Activity: According to the page extract on the Levenshtein Distance algorithm, what cost is given to a transposition, please?

Page extract:
┄┄┄┄┄┄┄┄┄┄┄┄┄┄┄┄┄┄┄┄

The Levenshtein Distance algorithm is named after the Russian scientist Vladimir Levenshtein, who devised the algorithm in 1965. The Levenshtein edit distance is the number of insertions, deletions, or replacements of single characters that are required to convert one string to the other.

Character transposition is detected. Transposition is given a cost of 1.

Transposition detection is taken from: Berghel, Hal; Roach, David:
“An Extension of Ukkonen’s Enhanced Dynamic Programming ASM Algorithm”

A Levenshtein Distance of 2, 3, or more characters is meaningless without evaluating the lengths of the two comparison strings as well.

┄┄┄┄┄┄┄┄┄┄┄┄┄┄┄┄┄┄┄┄

Material shown:
- added Mo atom in a-TiO2, in charge state +3, mean value across supercells: r²SCAN (remark: a learned potential made the glass) Bader charge of Mo (at the start of migration) 2.10 e, net spin moment (at the start of migration) 1.7 μB, distance from Mo to its nearest atom (at the start of migration) 2.02 Å, strain energy of the glass (at the start of migration) 3.93 eV
- one extra Mo atom in organosilicate glass (SiCOH) with a 1:1 methyl:Si ratio, q = +2, average of the lowest-energy sites of the cells: r²SCAN (remark: the glass is a bond-switching model) Bader charge of Mo 1.47 e, net spin moment 4 μB
- bare Mo(110), surface Mo atom (bonded to 10 Mo, and to O of the adsorbate; level with the adsorbate-free surface's top heavy atom; one of 2 alike) beside intact adsorbed AlMe2(OiPr), coverage 0.89 per nm²: r²SCAN on r²SCAN+rVV10 geometries (remark: at best metastable, as a reacted form is lower) Bader charge of Mo (ground state) 0.20 e, Bader charge of Mo (with the core hole, counting its charge) -0.23 e, range of the initial-state Mo 3d5/2 shifts over the like atoms (highest less lowest) 0.08 eV
- bare Pt(111), Mo atom (in ClMoO2; bonded to 2 O and Cl, and to 2 Pt of the surface) of the adsorbed product of the step MoO2Cl2 → MoO2Cl* + Cl*, coverage 0.94 per nm²: r²SCAN on r²SCAN+rVV10 geometries (remark: the program warned about the relaxation's electronic state; the product may have lower forms) Bader charge of Mo (ground state) 2.18 e, Bader charge of Mo (with the core hole, counting its charge) 1.74 e, adsorbate's gain of Bader electrons with the core hole (which overstates the charge transfer) 1.10
- one Mo atom on free-standing graphene with a single C vacancy, at 2% biaxial tension, where it lands: r²SCAN+rVV10 Bader charge of Mo 1.23 e, Hirshfeld moment of Mo 1.74 μB, net spin moment 2 μB, shortest Mo-C distance 1.95 Å
- OH-terminated amorphous SiO2 (4.1 OH nm⁻²), Mo atom (in a molecule with no bond to the surface; bonded to 6 C) of intact adsorbed Mo(CO)6, adsorbed at a surface density of 0.69 × 10¹⁴ per cm²: r²SCAN on r²SCAN+rVV10 geometries (remark: one small patch, and a learned potential made the glass; the surface is metastable, as it has a lower form) Bader charge of Mo (ground state) 1.41 e, Bader charge of Mo (with the core hole, counting its charge) 1.13 e, adsorbate's gain of Bader electrons with the core hole (which overstates the charge transfer) 0.04
- bare RuAl(110) surface, Mo atom (in Cl4Mo; bonded to 4 Cl, and to 2 Ru and Al of the surface) of reacted MoCl5 (split into Cl4Mo (on Al and Ru) and Cl (on Al and Ru)), adsorbed at a surface density of 1.00 × 10¹⁴ per cm²: r²SCAN on r²SCAN+rVV10 geometries (remark: other products may be lower) Bader charge of Mo (ground state) 1.31 e, Bader charge of Mo (with the core hole, counting its charge) 0.88 e, local spin moment of Mo (ground state) 1.01 μB, local spin moment of Mo (with the core hole) 0.00 μB, adsorbate's gain of Bader electrons with the core hole (which overstates the charge transfer) 1.28
- clean monoclinic HfO2(001) surface, Mo atom (in ClMoO2; bonded to 2 O and Cl, and to 2 O of the surface) of reacted MoO2Cl2 (split into ClMoO2 (on Hf and O) and Cl (on Hf)), adsorbed at a surface density of 0.95 × 10¹⁴ per cm²: r²SCAN on r²SCAN+rVV10 geometries (remark: the surface is metastable, as it has a lower form; other products may be lower; less sure, as electrons probably drifted into a level that the hole pulls down) Bader charge of Mo (with the core hole, counting its charge) 2.41 e, adsorbate's gain of Bader electrons with the core hole (which overstates the charge transfer) 0.65
- bare Co(0001), Mo atom (in ClMoO2; bonded to 2 O and Cl, and to 2 Co of the surface) of reacted MoO2Cl2 (split into ClMoO2 (on Co) and Cl (on Co)), coverage 1.19 per nm²: r²SCAN on r²SCAN+rVV10 geometries (remark: other products may be lower) Bader charge of Mo (ground state) 1.79 e, Bader charge of Mo (with the core hole, counting its charge) 1.36 e, local spin moment of Mo (ground state) -0.22 μB, local spin moment of Mo (with the core hole) 0.51 μB, adsorbate's gain of Bader electrons with the core hole (which overstates the charge transfer) 1.20
- RuTi (space group Pm-3m), vacancy-assisted molybdenum migration, on the Ru sublattice, in a pair with one Ru vacancy: r²SCAN Bader charge of Mo (in the lowest state) -0.84 e, magnetic moment of Mo (in the lowest state) 0.0 μB, relaxation volume (in the lowest state) -1.5 Å³, shortest Mo-Ti distance (in the lowest state) 2.64 Å, shortest Mo-Ru distance (in the lowest state) 3.09 Å
- Ti2AlN (space group P6_3/mmc), molybdenum atom occupying a titanium lattice site (MoTi): r²SCAN Bader charge of Mo -0.11 e, magnetic moment of Mo 0.0 μB, relaxation volume -1.4 Å³, shortest Mo-N distance 2.16 Å, shortest Mo-Al distance 2.75 Å
- CoSi2 (cobalt disilicide) (space group Fm-3m), molybdenum atom occupying a silicon lattice site (MoSi): r²SCAN Bader charge of Mo 0.80 e, magnetic moment of Mo 0.0 μB, relaxation volume 5.9 Å³, shortest Mo-Co distance 2.32 Å, shortest Mo-Si distance 2.69 Å
- a-SiO2 (1 OH : 6 Si) with a single Mo interstitial, in charge state +1, mean value across supercells: r²SCAN (remark: the glass is a bond-switching model) Bader charge of Mo (at the start of migration) 1.76 e, net spin moment (at the start of migration) 3 μB, distance from Mo to its nearest atom (at the start of migration) 1.76 Å, strain energy of the glass (at the start of migration) 6.83 eV
- Ta2N (ditantalum nitride) (space group P-31m), migration of the molybdenum interstitial: r²SCAN Bader charge of Mo (at the transition state) -0.41 e, magnetic moment of Mo (at the transition state) 0.0 μB, relaxation volume (at the transition state) 20.9 Å³, shortest Mo-N distance (at the transition state) 2.09 Å, shortest Mo-Ta distance (at the transition state) 2.21 Å
- AlN(10-10) fully covered with Al-OH and N-H groups (one OH per top Al, one H per top N), Mo atom (in ClMoO2; bonded to 2 O and Cl, and to 2 O of the surface) of the adsorbed product of the step O-H* + MoO2Cl2 → O-MoO2Cl* + HCl, adsorbed at a surface density of 1.08 × 10¹⁴ per cm²: r²SCAN on r²SCAN+rVV10 geometries (remark: the surface is metastable, as it has a lower form; the product may have lower forms; less sure, as electrons probably drifted into a level that the hole pulls down) Bader charge of Mo (with the core hole, counting its charge) 2.32 e, adsorbate's gain of Bader electrons with the core hole (which overstates the charge transfer) 0.40
- pristine β-Ga2O3(010), Mo atom (in ClMoO2; bonded to 2 O and Cl, and to 2 O of the surface) of the adsorbed product of the step MoO2Cl2 → MoO2Cl* + Cl*, adsorbed at a surface density of 0.73 × 10¹⁴ per cm²: r²SCAN on r²SCAN+rVV10 geometries (remark: the surface is metastable, as it has a lower form; the product may have lower forms) Bader charge of Mo (ground state) 2.66 e
- bare wurtzite ZnO(10-10) surface, Mo atom (in MoO2; bonded to 2 O, and to 3 O of the surface) of the adsorbed product of the step MoO2Cl* → MoO2* + Cl* (earlier: MoO2Cl2 dissociates at its bond to Cl), adsorbed at a surface density of 0.75 × 10¹⁴ per cm²: r²SCAN on r²SCAN+rVV10 geometries (remark: the product may have lower forms; less sure, as electrons probably drifted into a level that the hole pulls down) Bader charge of Mo (with the core hole, counting its charge) 2.35 e, adsorbate's gain of Bader electrons with the core hole (which overstates the charge transfer) 0.83
- TiB2 (titanium diboride) (space group P6/mmm), vacancy-assisted molybdenum migration, on the Ti sublattice, in a pair with one Ti vacancy: r²SCAN Bader charge of Mo (at the transition state) 0.88 e, magnetic moment of Mo (at the transition state) 0.0 μB, relaxation volume (at the transition state) 5.6 Å³, shortest Mo-B distance (at the transition state) 2.05 Å, shortest Mo-Ti distance (at the transition state) 2.42 Å
- gaseous tetrachlorooxomolybdenum (MoOCl4), Mo atom (bonded to O and 4 Cl), isolated-molecule calculation: r²SCAN on r²SCAN+rVV10 geometries Bader charge of Mo (ground state) 2.35 e, Bader charge of Mo (with the core hole, counting its charge) 1.98 e
- Ru(0001) slab with an ordered (2×2) overlayer of O adatoms in threefold hcp positions (¼ monolayer), Mo atom (in C6H6Mo; bonded to 6 C, and to O and 3 Ru of the surface) of reacted Mo(C6H6)2 (split into C6H6Mo (on O and Ru) and C6H6 (with no bond to the surface)), adsorbed at a surface density of 0.99 × 10¹⁴ per cm²: r²SCAN on r²SCAN+rVV10 geometries (remark: other products may be lower) Bader charge of Mo (ground state) 1.11 e, Bader charge of Mo (with the core hole, counting its charge) 0.71 e, adsorbate's gain of Bader electrons with the core hole (which overstates the charge transfer) 1.22
- amorphous W39Si23N38 with one W atom replaced by Mo, averaged over sites: r²SCAN (remark: a learned potential made the glass) Bader charge of Mo 0.81 e, Bader volume of Mo 14.3 Å³, magnetic moment of Mo 0.1 μB, distance from Mo to its nearest atom 2.08 Å
- single Mo atom on suspended pristine single-layer 1H-WSe2, 6% biaxial tension applied, at its adsorption site: r²SCAN+rVV10 Bader charge of Mo 0.74 e, shortest Mo-Se distance 2.58 Å, shortest Mo-W distance 2.92 Å
- one Mo atom on free-standing pristine monolayer 1H-TaS2, where it lands: rev-vdW-DF2 Bader charge of Mo 0.73 e, Hirshfeld moment of Mo 0.00 μB, net spin moment 0 μB, shortest Mo-S distance 2.24 Å, shortest Mo-Ta distance 2.82 Å
- added Mo atom in a-HfAl2O5, q = 0, average of the lowest-energy sites of the cells: r²SCAN (remark: a learned potential made the glass) Bader charge of Mo 0.81 e, net spin moment 1 μB
- amorphous Ru50Zr50 with one Ru atom replaced by Mo, averaged over sites: r²SCAN (remark: a learned potential made the glass) Bader charge of Mo -0.56 e, Bader volume of Mo 20.5 Å³, magnetic moment of Mo 0.0 μB, distance from Mo to its nearest atom 2.49 Å
- F/a-Al2O3 at 7.2 F atoms nm⁻², Mo atom (in F6Mo; bonded to 6 F, and to O of the surface) of reacted MoF6 (turned into F6MoO (with O from the slab, on Al)), adsorbed at a surface density of 0.90 × 10¹⁴ per cm²: r²SCAN on r²SCAN+rVV10 geometries (remark: one small patch, and a learned potential made the glass; the surface is metastable, as it has a lower form; other products may be lower; less sure, as electrons probably drifted into a level that the hole pulls down) Bader charge of Mo (with the core hole, counting its charge) 2.70 e, adsorbate's gain of Bader electrons with the core hole (which overstates the charge transfer) 0.76
- added Mo atom in a-Nb2O5, q = 0, average of the lowest-energy sites of the cells: r²SCAN (remark: a learned potential made the glass) Bader charge of Mo 1.52 e, net spin moment 0 μB
- amorphous Al2O3 sandwiched between Mo(110) electrodes with 6.2 additional O atoms/nm², Mo atom (bonded to 13 Mo at 2.54 to 3.31 Å; 2.3 Å into the electrode from the electrode's outer plane) in a stack: r²SCAN (remark: one small model of the interface; the stack has a lower, rebuilt form) Bader charge of Mo (ground state) 0.00 e
- hydroxylated bixbyite In2O3(111), with 3.4 bridging OH per nm², Mo atom (in ClMoO2; bonded to 2 O and Cl, and to O of the surface) of the adsorbed product of the step O-H* + MoO2Cl2 → O-MoO2Cl* + HCl, coverage 0.56 per nm²: r²SCAN on r²SCAN+rVV10 geometries (remark: the product may have lower forms) Bader charge of Mo (ground state) 2.56 e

┄┄┄┄┄┄┄┄┄┄┄┄┄┄┄┄┄┄┄┄

Reply: A cost of 1.